My hesitation to answer came more from guilt than anything else. I make much more money than my colleagues, and probably a lot more than most of my students' parents, and I'm ashamed of it. It places me squarely in the role I most despise: rich foreigner.

I've learned, however, that revealing my salary brings only respect. In most cases, the Chinese want to make sure that I'm being suitably compensated for being here, and they seem relieved when I tell them my high salary. It produces not envy but pride in their own culture -- an affirmation that they're treating foreigners with the respect, and high pay, they deserve. Now I realize that my passive-aggressive response that night, about making 100,000 yuan a month, seems especially condescending.

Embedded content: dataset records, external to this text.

Computed values

formula, symmetry, system, functional, remark, result
Cd2Zn4S3Te3, Cm, +1% (001) biaxial strain, r2SCAN+D3(BJ)-ATM, doubtful, directional harmonic mean hole mass ⟨1/m_h*⟩⁻¹ 0.294 m_e
Mg3SSeTe, P3m1, -, DFT (PBE), -, directional harmonic mean hole mass ⟨1/m_h*⟩⁻¹ 0.471 m_e; Voigt–Reuss–Hill shear modulus 15.69 GPa; Hill-averaged Young's modulus 41.97 GPa; elastic stiffness coefficient c11 68.42 GPa; elastic stiffness coefficient c12 31.32 GPa
Y3In4N7, C2/m, lattice parameters set to Y3Sc4N7 values, mBJ, doubtful, directional harmonic mean hole mass ⟨1/m_h*⟩⁻¹ 0.723 m_e
Mg4SnGeSi2N8, P1, -, DFT (PBEsol), -, directional harmonic mean hole mass ⟨1/m_h*⟩⁻¹ 1.930 m_e
CdZnTe2, P3m1, -, revPBE, -, directional harmonic mean hole mass ⟨1/m_h*⟩⁻¹ 0.239 m_e
Al5InGa2Sb2As6, Pm, -, RPBE, -, directional harmonic mean hole mass ⟨1/m_h*⟩⁻¹ 0.298 m_e
B3N2P, Imm2, uniaxially strained by -0.8% along [100], mBJ, doubtful, directional harmonic mean hole mass ⟨1/m_h*⟩⁻¹ 0.414 m_e
CSiO4, P2_1, -, LDA+U, -, directional harmonic mean hole mass ⟨1/m_h*⟩⁻¹ 2.485 m_e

Certainly, I haven't forgotten about Ivan's stupid challenges of my manhood, and the sour taste of the night hasn't completely left me, but I realize that it was a situation that brought out the worst in both of us. And now, a month later, we were alone, with a chance to sort things out.

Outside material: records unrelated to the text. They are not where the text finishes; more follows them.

First-principles data

Q: What does r2SCAN give for hexagonal WC in P6̄m2, No. 187 (-3% biaxial (0001) strain at constant perpendicular cell length)?
A: The density of electronic states g(E) within roughly 0.2 eV on either side of the Fermi level is 0.139 states/eV per atom.

Task: estimate the PBE result for Ag₂TaNbO₆ in P4/m, No. 83.
Answer: direction-averaged hole mass mh (harmonic mean) 0.815 m_0, Voigt–Reuss–Hill shear modulus 83.38 GPa, aggregate Young's modulus Y (VRH) 214.3 GPa, stiffness matrix element C11 246.2 GPa and stiffness matrix element C12 127.4 GPa

Q: What does LDA give for Mn₂FePd₃ in Cmmm, No. 65 (+3.6% shear deformation between [100] and [001])?
A: The density of electronic states g(E) within roughly 0.2 eV on either side of the Fermi level is 1.090 states/eV per atom, the spin polarisation near the Fermi level is -20.68 %, the maximum local spin moment is 3.251 μ_B, the strain energy per atom is 5.845 meV atom⁻¹ and the τ_shear is 3.925 GPa.

Task: estimate the PBE+D3 result for LiCuBr₂ in P4̄m2, No. 115 ((001)-plane biaxial strain: +1.5%) (remark: doubtful: it relaxed to a cell whose proportions differ from the given one's by over 8%).
Answer: strain energy per atom 0.348 meV atom⁻¹ and mean in-plane stress (negative in compression) 0.138 GPa

Task: estimate the PET-OMAD-S+D3(BJ) (machine-learned potential) result for AlN in F-43m.
Answer: mean atomic volume 10.3 Å³ per atom
Experiment gives AlN (P63mc) a volume of 10.43 Å³/atom (diffraction).

Task: estimate the PBEsol result for BSbO₄ in I4̄, No. 82.
Answer: conduction-band effective mass 0.57 m_0

Task: estimate the r2SCAN result for TiCrN₂ in P4/mmm, No. 123.
Answer: theoretical band gap 0.00 eV

Task: estimate the PBE result for B₂NSb in P3m1, No. 156.
Answer: density of electronic states g(E) within roughly 0.2 eV on either side of the Fermi level 0.238 states/eV per atom and average vF 4.266 10⁵ m/s

Task: estimate the PBEsol result for FeCo₃Ni in Cm, No. 8 ((001)-plane biaxial strain: -0.75%).
Answer: density of electronic states g(E) within roughly 0.2 eV on either side of the Fermi level 1.021 states/eV per atom, spin polarisation near the Fermi level -64.78 %, maximum local spin moment 2.461 μ_B, strain energy per atom 1.346 meV atom⁻¹ and mean in-plane stress (negative in compression) -2.736 GPa

Task: estimate the MACE-MPA-0 (machine-learned potential) result for Mg2CdZn3Te6 in P3m1 (remark: without LO-TO splitting).
Answer: ω_max(Γ) 264 cm-1

Task: estimate the PBE+U result for Li3V2SbO6 in C2/m.
Answer: mean atomic volume 10.3 Å³ per atom

Q: What does HSE06 give for NbVO₄ in Cmmm, No. 65 (+0.75% uniaxial strain parallel to [001])?
A: The total magnetic moment per atom is 0.33 μB per atom.

Task: estimate the PBEsol result for MgZnGeSb₂ in P6̄m2, No. 187.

Ivan asked me about my family in America, about past girlfriends, about my coming trip to Guangzhou, about places I've visited in China, about chopsticks, about la jiao, about being a journalist.

I asked him many of the same questions. I learned that he met CiCi, in 1997, on the Internet. They were both young and single, away from their family and friends, starting careers in Zhuzhou City. When they finally met in person, they discovered something quite amazing: they were from the same hometown, in northern Hunan. They had never met there, but here in Zhuzhou City they stumbled into each other, on the Web, and have been hotly in love ever since. "I think it's so romatic," Ivan said, smiling.

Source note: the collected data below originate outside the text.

kesterite-type ZnCu₂GeSe₄, -3% biaxial strain parallel to (100) by LDA → mean atomic volume 20.2 A^3/atom [experimental value: unstrained ZnCu2GeSe4 (I-42m): volume 21.73 Å³/atom (diffraction)]
PbHgBa (C2/m) by PBEsol → mean atomic volume 31.9 A^3/atom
First-principles data

LDA predicts that trigonal EuCd2P2 (P-3m1) (P = 6 GPa) has a largest spin moment on one atom of 6.698 μB.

First-principles data

| Formula | Symmetry | System | Method | Result | expt. |
|---|---|---|---|---|---|
| W3Mo | Cmmm | - | r2SCAN-L | DOS within ~0.2 eV of EF 0.476 states/eV per atom; average vF 7.320 10⁵ m/s | - |
| Fe₂CrCSn | P4/mmm, no. 123 | [001] axis strained by +3%, remaining dimensions unchanged | DFT (LDA) | magnetization M 0.83 μ_B/atom | - |
| BiSBr | P6₃mc, no. 186 | - | r2SCAN50 | calculated smallest direct gap 4.404 eV | BiSBr (Pnma): smallest direct gap 2.03 eV (film, photothermal deflection spectroscopy) |
| CaSnTi₂O₆ | Amm2, no. 38 | - | LC-ωPBE | calculated smallest direct gap 7.960 eV | - |
| Y₆Zn₄AlGa | C2/m, no. 12 | - | DFT-HSE06 | cell volume per atom 23.1 Å³ per atom | - |
| La₃CuAl₃Ge₂ | P-62m, no. 189 | - | HISS+SOC | cell volume per atom 22.6 Å³ per atom | - |
| Li3TaO4 | C2/m | - | DFT-HSE06 | calculated E_gap 3.82 eV | Li3TaO4 (alloy, Fm-3m): band gap 4.65 eV |
| HfNbInAl | P4mm, no. 99 | - | DFT-PBEsol | in-plane ρλ product 13.80 10⁻¹⁶ Ω m²; Poisson's ratio νH in the Hill approximation 0.289; vL (polycrystal) 4.780 km/s; transverse acoustic velocity vT in polycrystalline form 2.605 km/s; Debye temperature from elastic wave velocities 326.7 K | - |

Computed values

| formula | space group | system | theory | remark | magnetization M [μB/atom] | measured |
|---|---|---|---|---|---|---|
| Mn<sub>2</sub>O<sub>3</sub> (manganese oxide) | R-3 | -2% biaxial strain in the (0001) plane | DFT-PBEsol | - | 1.51 | - |
| U<sub>2</sub>N<sub>2</sub>Te | P-3m1 | - | PBEsol+SOC | doubtful | 0.47 | - |
| CrPt<sub>6</sub>Pb intermetallic | P4/mmm | - | OFR2 | - | 0.37 | - |
| Fe<sub>3</sub>Co intermetallic | Cmmm | - | DFT-PBEsol | - | 2.22 | Fe0.75Co0.25 (alloy, Im-3m): saturation moment per atom = 2.45 μB (magnetization) |
| ScTi2Cr3 | P4/mmm | +3.6% biaxial strain in the (001) plane | DFT-PBEsol | doubtful | 0.00 | - |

My image of him changed dramatically. We talked, eye to eye, for half an hour, as we dug our chopsticks into dried beef, spicy cucumbers, boiled Chinese cabbage and miniature octopi. We each sipped a beer. He looked at me with clear brown eyes. His soft, boyish cheeks were their natural coffee color. He flashed his crooked, nervous grin frequently. In every way, it couldn't have been more different than our first meeting. With one exception.

As I was scavenging the last bits of the dried beef, Ivan paused for a moment, then said, "Daniel, I know maybe it isn't so polite, but I am very interested to know what is your salary. Can you tell me please?"

"Of course I can," I told him, and revealed that I make about 4,000 RMB a month, or 500 dollars. "Oh, that is very good," Ivan said. "I think you deserve it." Then I told him about the poor exchange rate, and how my monthly salary here barely covers my student loan payments in America. "It may seem like a lot to you," I said, "but in American terms, it's actually quite low." Ivan said he understood. Then, I asked him about his salary. He makes 2,000 RMB a month as a government official. "This is an average salary in China," he said.

And that was it. I devoured the few remaining crumbs left on our table and took a final swig of my beer. Ivan paid the bill and paid me 300 RMB for my rubbish recording of the government's message. He thanked me, I thanked him, and we promised to get in touch about our next meeting, when I will interview the foreign business tycoons in Zhuzhou City.

I rode off on the night train to Guangzhou, remembering how worked up I was after my first meeting with Ivan, thinking how foolish that situation was for both of us, being thankful that we had our chance at redemption, looking forward to a long snooze as the train rumbled south.